Any help would be much appreciated!

Answer 1

I'm using a softmax loss cost function and momentum optimiser.

I believe at least one of the problems is with the loss. This expression is not the cross-entropy loss:

# WRONG!
tf.reduce_mean(tf.negative(tf.log(tf.reduce_sum(tf.multiply(y_conv,y_),1)))

Take a look at the correct formula in this question. Anyway, you should simply use tf.nn.softmax_cross_entropy_with_logits (and drop the softmax from y_conv, as the loss function applies softmax itself).

PS. CNN architecture looks ok to me, should get to 60%-70% with right hyper-parameters.

Answer 2

There are a few points that should help:

1. As mentioned in another answer, the loss function is incorrect; use tf.nn.softmax_cross_entropy_with_logits.
2. It is good practice, particularly when getting started with deep learning / tensorflow, to start with a simpler model. You haven't told us how many classes you have, but let's assume you have 10 classes. Just about any simple model should do better than 10%, so this indicates something fundamentally wrong. The wrong thing is to elaborate your model further; the right thing is to simplify to logistic regression (which is just a single matrix multiply and then a softmax layer) and check performance. That way you can separate the network architecture from the optimization and loss function (partially anyway). Then build complexity from there.
3. Your data: you haven't described the data, and as much as we love the power of neural networks (we do!), understanding and thoughtfully preprocessing the data matters. For example, the famous SVHN dataset (google street view house numbers) is often found to be much easier to classify when some preprocessing is done on the color channels. If you read the fine print of many computer vision papers, there is similar data preprocessing. Perhaps this is not the case here, but simplifying your network to understand the data better (item above) should help.
4. Finally, this isn't likely causing your issue, but why are you using tf.pad as you are? You might find things easier to use padding=SAME instead of padding=VALID, making those tf.pad calls unnecessary.
5. After all that, use tensorboard to help analyze performance and how you might improve things. It's worth the trouble of learning it: https://www.tensorflow.org/get_started/summaries_and_tensorboard .

Answer 3

I think that your model is a little bit simple.
When I tried your model with more parameters like below, test accuracy was 86%.

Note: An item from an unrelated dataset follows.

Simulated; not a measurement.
{"formula": "Cu3RuF8", "space_group": "P2_1", "property": "magnetic ground state among collinear orders", "method": {"name": "r²SCAN+U (U = 3 eV on Cu)", "program": "dft", "known_error": "It can choose the wrong order, or give one to a crystal that really has none, and on three antiferromagnets of divalent Cu in our tests, r²SCAN with a U made the strongest coupling 1.3 to 1.9 times the measured one. Its competing phases and elements may have used any of our builds. Put on one zero, their energies agreed within 0.13 meV per atom in nine of ten, but about one magnetic run in fifty ended in another state."}, "notes": ["The moments are spins alone, and a site's is that within a sphere whose radius is about 0.4 of its atom's shortest bond. That holds only a third to three quarters of a 4d or 5d ion's spin.", "A label such as Cu2 counts that element's sites, in the structure's order.", "With a U, an order of the d orbitals can distort a crystal far more than it really does."], "caution": "Some of these results are doubtful; see the notes after them.", "structure": {"cell": {"a": 4.524, "b": 10.306, "c": 6.386, "beta": 90.75}, "sites": [["Cu", "2a", 0.2173, 0, 0.2538], ["Cu", "2a", 0.2517, 0.7344, 0.0299], ["Cu", "2a", 0.2774, 0.4617, 0.2157], ["Ru", "2a", 0.2544, 0.7351, 0.532], ["F", "2a", 0.0043, 0.5786, 0.5174], ["F", "2a", 0.0186, 0.8283, 0.3117], ["F", "2a", 0.0358, 0.8039, 0.7804], ["F", "2a", 0.0504, 0.5726, 0.014], ["F", "2a", 0.4447, 0.8998, 0.048], ["F", "2a", 0.461, 0.664, 0.2835], ["F", "2a", 0.4916, 0.1515, 0.245], ["F", "2a", 0.4926, 0.8944, 0.5427]], "relaxed_in": "r²SCAN+U (U = 3 eV on Cu)", "starting_structure": "a calculated one from the Alexandria database"}, "values": {"magnetic_order": "ferromagnetic", "kind_of_order_is_decided_in_this_method": false, "net_moment_μB_per_formula_unit": 3.0, "magnetisation_T": 0.23, "site_moments_μB": {"Cu2": 0.69, "Cu1": 0.6, "Cu3": 0.26, "Ru": 0.7, "F5": 0.09, "F4": 0.06, "F8": 0.06, "F1": 0.08, "F2": 0.04, "F7": 0.04, "F6": 0.06, "F3": 0.06}, "spin_polarisation_at_fermi_level_percent": -100, "whole_band_gap_of_the_insulating_spin_eV": 2.64}, "ground_state": {"method": "r²SCAN+U", "program": "dft", "energy_above_hull_meV_per_atom": 92}, "notes_on_the_results": {"notes": ["By their coarse meshes of k-points, the list's energies can be several meV off.", "The runs in the list of orders had another structure, spin state or filling of the orbitals than the ground state, so their energies don't measure the coupling of its spins.", "The polarisation is averaged over about 0.1 eV, and is negative since it favours the minority spin.", "The crystal's relaxation began in space group C222 with 12 atoms in the primitive cell, and didn't keep that symmetry.", "The magnetic order is undecided, since an order that lay near or below parallel spins in rougher runs has no final run on this structure. The values are for the lowest that has one.", "This is the lowest state found from 22 collinear starts. The list's distances and energies, per magnetic atom, are from rougher runs with fewer k-points, on one structure from earlier in the search, far from the final one. With the two compared states relaxed and with the full k-points, the best other state (spins opposed in half of the Cu–Ru pairs at 3.19 Å, all of Cu–Cu at 4.05 Å and half at 5.64 Å) lies 9.6 meV per magnetic atom higher. The list leaves out further states, from +9.0 up. The atoms that count as magnetic here are 2/3 of the Cu and all of the Ru.", "Parallel spins gain 195 meV per magnetic atom by a distortion that changes the crystal's symmetry, to which an opposed order led.", "Another order, which lay 3.1 meV per magnetic atom below parallel spins in the rougher runs, has no final run on this state's structure. So their lead may be smaller.", "The electrons with a U may settle in several states, and this is the lowest that a search found in this cell. The orbitals with a U have less symmetry than the starting structure, and the atoms were free to follow.", "The ground state's Fermi level lies about 0.2 eV above a gap of about 0.3 eV, with 2 electrons between them for every 24 atoms. It is a half-metal, with its gap in the majority spin.", "The crystal comes out as a metal with its U, which suits insulators: a U favours moments, and an order of charges or orbitals that would open a gap can be missed.", "The ground state leaves out spin–orbit coupling, which is strong on Ru, and can change or remove the moments, and with them the order and any gap."]}}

W_conv2 = weight_variable([5, 5, 32, 64]) # feature maps 32=>64
b_conv2 = bias_variable([64])
W_conv3 = weight_variable([5, 5, 64, 128]) # feature maps 64=>128
b_conv3 = bias_variable([128])
W_fc1 = weight_variable([4*4*128,2048]) # feature maps 64=>2048
b_fc1 = bias_variable([2048])

This design of conv layers is inspired by VGG-16 network. In VGG-16 network, the number of feature maps are doubled through every stack of conv layers. The number of feature maps depend on task, but I think this design principle is useful for the traffic sign recognition task.

If you are interested in my experiment, please refer to my github repo. https://github.com/satojkovic/DeepTrafficSign/tree/sof_test

Answer 4

It's preferable to use :

with tf.variable_scope('Conv_1'):
        W_conv1 = weight_variable([3,3, FLAGS.img_channels, 32])
        W_conv1_2 = weight_variable([3,3, 32, 32])

rather than :

with tf.variable_scope('Conv_1'):
        W_conv1 = weight_variable([5, 5, FLAGS.img_channels, 32])

your network loses less finite information.

Prefer more orthodox parameters like

output = tf.nn.max_pool(input, ksize=[1, 2, 2, 1], strides=[1, 2, 2, 1], padding='VALID', name=identifier)

over :

output = tf.nn.max_pool(x, ksize=[1, 3, 3, 1],
                          strides=[1, 2, 2, 1], padding='VALID', name='pooling2')

This will also prevent you from padding with a constant. Side Note : I think you should pad with something different from zero, i would assume that it adds noise... and last tip, i think your learning rate is way too high, start with something more like 1e-3,1e-4

Use AdamOptimizer, it works wonders... It basically has the second order of magnitude while viewing the error space which gives it an advantage over basic MomentumOptimizer.

Good Luck to you

Answer 5

You're assuming data_format = "NWHC":

x_image = tf.reshape(x, [-1, FLAGS.img_width, FLAGS.img_height, FLAGS.img_channels])

but only "NHWC" (default) and "NCHW" are supported.